Gap was inspired by a meeting of data scientists and machine learning enthusiasts in Portland, OR in May 2018. The first version of Gap was available during the summer and the local software community was engaged through meetups, chats, Kaggle groups, and a conference at the Oxford Suites. During the Fall, a decision was made to refactor Gap into an industrial grade application, spearheaded by Gap's lead, David Molina, and overseen and assisted by Andrew Ferlitsch, Google AI.

Why and Why Now

During the Spring of 2018, many of us had observed advancements in redesign of ML frameworks (such as Keras and PyTorch) to migrate into frameworks which would have broader adoption in the software engineering community. But, the focus was primarily on the model building and not on the data engineering. Across the Internet, between blogs, tutorials and online classes, the examples for data engineering was still a wild west. To us, we saw this as a gap, and hence the name Gap.

ML practitioners today recognize the substantial component that data engineering is within the machine learning ecosystem, and the need to modernize, streamline and standardize to meet the needs of the software development community at the same pace as framework advancements are being made on the modeling components.

MLEcoSystem

Summary of Features

Image Types

The following image formats are supported:

* JPEG and JPEG2000
* PNG
* TIF
* GIF
* BMP
* 8 and 16 bits per pixel
* Grayscale (single channel), RGB (three channels) and RGBA (four channels)

Image Set (Dataset) Layouts

The following image dataset layouts are supported (i.e., can be ingested by Gap):

* On-Disk (directory, CSV and JSON)
* In-Memory (list, numpy)
* Remote (http)

For CSV and JSON, the image data can be embedded (in-memory), local (on-disk) or URL paths (remote).

Image Transformations

The following image transformations are supported:

* Color -> Gray
* Resizing
* Flattening
* Normalization and Standardization
* Data Type Conversion: 8 and 16 bpp integer and 16, 32 and 64 bpp float

Transformations can be performed when processing an image dataset (ingestion) or performed dynamically in-place when feeding (training) a neural network.

Image Augmentation

The following image augmentations are supported:

* Rotation
* Horizontal and Vertical Flip
* Zoom
* Brightening
* Sharpening

Image augmentation can be performed dynamically in-place during feeding (training) of a neural network.

Image Feeding

The following image feeding mechanisms are supported:

* Splitting 
* Shuffling
* Iterative
* Generative
* Mini-batch
* Stratification
* One-Hot Label Encoding
* Streaming

When feeding, shuffling is handled using indirect indexing, maintaining the location of data in the heap. One-hot encoding of labels is performed dynamically when the feeder is instantiated.

In-Memory Management

The following are supported for in-memory management:

* Contiguous Memory (Numpy)
* Streaming
* Indirect Indexing (Shuffling w/o moving memory)
* Data Type Reduction
* Collection Merging
* Asynchronous and Concurrent Processing

Collections of image data, which are otherwise disjoint, can be merged efficiently and with label one-hot encoding performed dynamically for feeding neural networks from otherwise disparate sources.
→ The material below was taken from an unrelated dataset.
NbN(100) [Fm-3m] deposited on SnO₂(100) [P4₂/mnm], fit 2 was studied in ML-r²SCAN+rVV10 (remark: this method failed a lab check), where its work of separation equals 2.55 J/m². Within ML-r²SCAN+rVV10, SiO₂(10-10) [P3₂21] deposited on Pt₅Se₄(001) [P2₁/c] (remark: this method failed a lab check) is found to have a work of separation of 1.39 J/m². Within ML-r²SCAN+rVV10, NdHg(110) [Pm-3m] deposited on AlN(10-10) [P6₃mc], fit 2 (remark: this method failed a lab check) is found to have a work of separation of 1.95 J/m². Within ML-r²SCAN+rVV10, HfO₂(110) [Fm-3m] deposited on TiGe₂(111) [Fddd] (remark: this method failed a lab check) is found to have a work of separation of 1.13 J/m². Within ML-r²SCAN+rVV10, In(101) [I4/mmm] deposited on BAs(110) [F-43m] (remark: this method failed a lab check) is found to have a work of separation of 1.12 J/m². C(100) [Fd-3m] deposited on Pt(100) [Fm-3m] was studied in ML-r²SCAN+rVV10 (remark: this method failed a lab check), where its work of separation equals 5.39 J/m². Hf(10-11) [P6₃/mmc] deposited on MoTe₂(0001) [P6₃/mmc], fit 2 was studied in ML-r²SCAN+rVV10 (remark: this method failed a lab check), where its work of separation equals 1.48 J/m². Within ML-r²SCAN+rVV10, Zr₃Te(110) [I-4] deposited on Zn(0001) [P6₃/mmc] (remark: this method failed a lab check) is found to have a work of separation of 3.04 J/m². InGaO₃(10-12) [P6₃/mmc] deposited on HfSe₃(001) [P2₁/m] was studied in ML-r²SCAN+rVV10 (remark: this method failed a lab check), where its work of separation equals 0.32 J/m². Nb₃Te₄(10-10) [P6₃/m] deposited on SrSe(100) [Fm-3m] was studied in ML-r²SCAN+rVV10 (remark: this method failed a lab check), where its work of separation equals 0.65 J/m². Within ML-r²SCAN+rVV10, P63/mmc Co(0001) on Pm-3m NiAl(110) (remark: this method failed a lab check) is found to have a work of separation of 3.94 J/m². Within ML-r²SCAN+rVV10, Cu(111) [Fm-3m] deposited on SnS₂(0001) [P-3m1], fit 2 (remark: this method failed a lab check) is found to have a work of separation of 1.32 J/m². Within ML-r²SCAN+rVV10, HfSi(001) [Pnma] deposited on KAuO₂(001) [Pmmm] (remark: this method failed a lab check) is found to have a work of separation of 0.38 J/m². Tm₂O₂S(01-11) [P-3m1] deposited on Sr₃V₂O₈(0001) [R-3m] was studied in ML-r²SCAN+rVV10 (remark: this method failed a lab check), where its work of separation equals 0.75 J/m². Cu(110) [Fm-3m] deposited on Na₂PtO₂(011) [Immm] was studied in ML-r²SCAN+rVV10 (remark: this method failed a lab check), where its work of separation equals 0.98 J/m². Ag(111) [Fm-3m] deposited on TiC(100) [Fm-3m] was studied in ML-r²SCAN+rVV10 (remark: this method failed a lab check), where its work of separation equals 1.71 J/m². Within ML-r²SCAN+rVV10, Fm-3m TaN(100) on Fd-3m MgIn2S4(100) (remark: this method failed a lab check) is found to have a work of separation of 1.43 J/m². Within ML-r²SCAN+rVV10, ZnO(10-10) [P6₃mc] deposited on SnF₃(111) [Fm-3m] (remark: this method failed a lab check) is found to have a work of separation of 0.96 J/m². Within ML-r²SCAN+rVV10, ZnSe₂(110) [Pa-3] deposited on Bi₂MoO₆(110) [Pca2₁] (remark: this method failed a lab check) is found to have a work of separation of 0.57 J/m². Within ML-r²SCAN+rVV10, PbTiO₃(100) [Pm-3m] deposited on HfZrO₄(001) [P2₁] [ferroelectric hafnia (100)] (remark: this method failed a lab check) is found to have a work of separation of 2.09 J/m². Within ML-r²SCAN+rVV10, Ni₃Se₂(10-11) [R32] deposited on SrO₂(001) [I4/mmm] (remark: this method failed a lab check) is found to have a work of separation of 0.44 J/m². Sn(110) [I4₁/amd] deposited on ZrSi(001) [Cmcm], fit 2 was studied in ML-r²SCAN+rVV10 (remark: this method failed a lab check), where its work of separation equals 1.86 J/m². Within ML-r²SCAN+rVV10, Pt₃Si(10-1) [C2/m] deposited on Ca₄P₂O(001) [I4/mmm] (remark: this method failed a lab check) is found to have a work of separation of 1.85 J/m². Within ML-r²SCAN+rVV10, Al(111) [Fm-3m] deposited on YScO₃(100) [Pnma] (remark: this method failed a lab check) is found to have a work of separation of 1.31 J/m². Fm-3m CaF2(111) on P21/c As2Se3(010) was studied in ML-r²SCAN+rVV10 (remark: this method failed a lab check), where its work of separation equals 0.26 J/m². W(100) [Pm-3n] deposited on CuAlO₂(10-10) [P6₃/mmc] was studied in ML-r²SCAN+rVV10 (remark: this method failed a lab check), where its work of separation equals 2.23 J/m². Within ML-r²SCAN+rVV10, MgAl₂O₄(110) [Fd-3m] deposited on BN(100) [F-43m], fit 2 (remark: this method failed a lab check) is found to have a work of separation of 3.21 J/m². Within ML-r²SCAN+rVV10, NaScO₂(0001) [R-3m] deposited on ZrSe₂(0001) [P-3m1], fit 2 (remark: this method failed a lab check) is found to have a work of separation of 0.48 J/m². Within ML-r²SCAN+rVV10, ZrGe(001) [Pnma] deposited on In₄Se₃(100) [Pnnm], fit 2 (remark: this method failed a lab check) is found to have a work of separation of 1.23 J/m². Rh(111) [Fm-3m] deposited on BaAl₂O₄(0001) [P6₃22] was studied in ML-r²SCAN+rVV10 (remark: this method failed a lab check), where its work of separation equals 1.50 J/m². Within ML-r²SCAN+rVV10, V₂AlC(0001) [P6₃/mmc] deposited on Ti₂AlC(0001) [P6₃/mmc], fit 2 (remark: this method failed a lab check) is found to have a work of separation of 5.21 J/m². P-3m1 BaMg2P2(0001) on I4/mmm Sr4P2O(001) was studied in ML-r²SCAN+rVV10 (remark: this method failed a lab check), where its work of separation equals 0.96 J/m².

Persistent Storage Management

The following are supported for on-disk management:

* HDF5 Storage and Indexing
* Metadata handling
* Distributed

Installation

Pip Installation:

The GapCV framework is supported on Windows, MacOS, and Linux. It has been packaged for distribution via PyPi.

  1. Install miniconda.

  2. Install conda virtual environment and required packages:

    • Create an environment with: conda create -n gap python==3.5 jupyter pip
    • Activate: source activate gap
    • pip install gapcv
  3. Exiting conda virtual environment:

    • Windows: deactivate
    • Linux/macOS: source deactivate

Setup.py Installation:

To install GapCV via setup.py:

  1. Clone from the Github repo.

    • git clone https://github.com/gapml/CV.git
  2. Install using the GapCV setup file.

    • access folder cd CV
    • python setup.py install

Importing GapCV

To import GapCV into your python application, do:

from gapcv.vision import Images

Quick Start

Image preparation, neural network feeding and management of image datasets is handled through the class object Images. We will provide here a brief discussion on the various ways of using the Images class.

The initializer has no required (positional) parameters. All the parameters are optional (keyword) parameters. The most frequently used parameters are:

    Images( name, images, labels, config ) 
    
        name   : the name of the dataset (e.g., 'cats_n_dogs')
        images: the dataset of images
        labels : the labels
        config : configuration settings

To activate verbosity use config=['verbose'] parameter.

Preparing Datasets

The first step is to transform the images in an image dataset into machine learning ready data. How the images are transformed is dependent on the image source and the configuration settings. By default, all images are transformed to:

    1. RGB image format
    2. Resized to (128, 128)
    3. Float32 pixel data type
    4. Normalization

In this quick start section, we will briefly cover preparing datasets that are on-disk, or remotely stored, or in-memory.

Directory

A common format for image datasets is to stored them on disk in a directory layout. The layout consists of a root (parent) directory and one or more subdirectories. Each subdirectory is a class (label), such as cats. Within the subdirectory are one or more images which belong to that class. Below is an example:

                cats_n_dogs
              /             \  
            cats            dogs
            /                  \
        c1.jpg ...          d1.jpg ...

The following instantiation of the Images class object will load the images from local disk into in-memory according to the default transformation settings. Within memory, the set of transformed images will be grouped into two classes: cats, and dogs.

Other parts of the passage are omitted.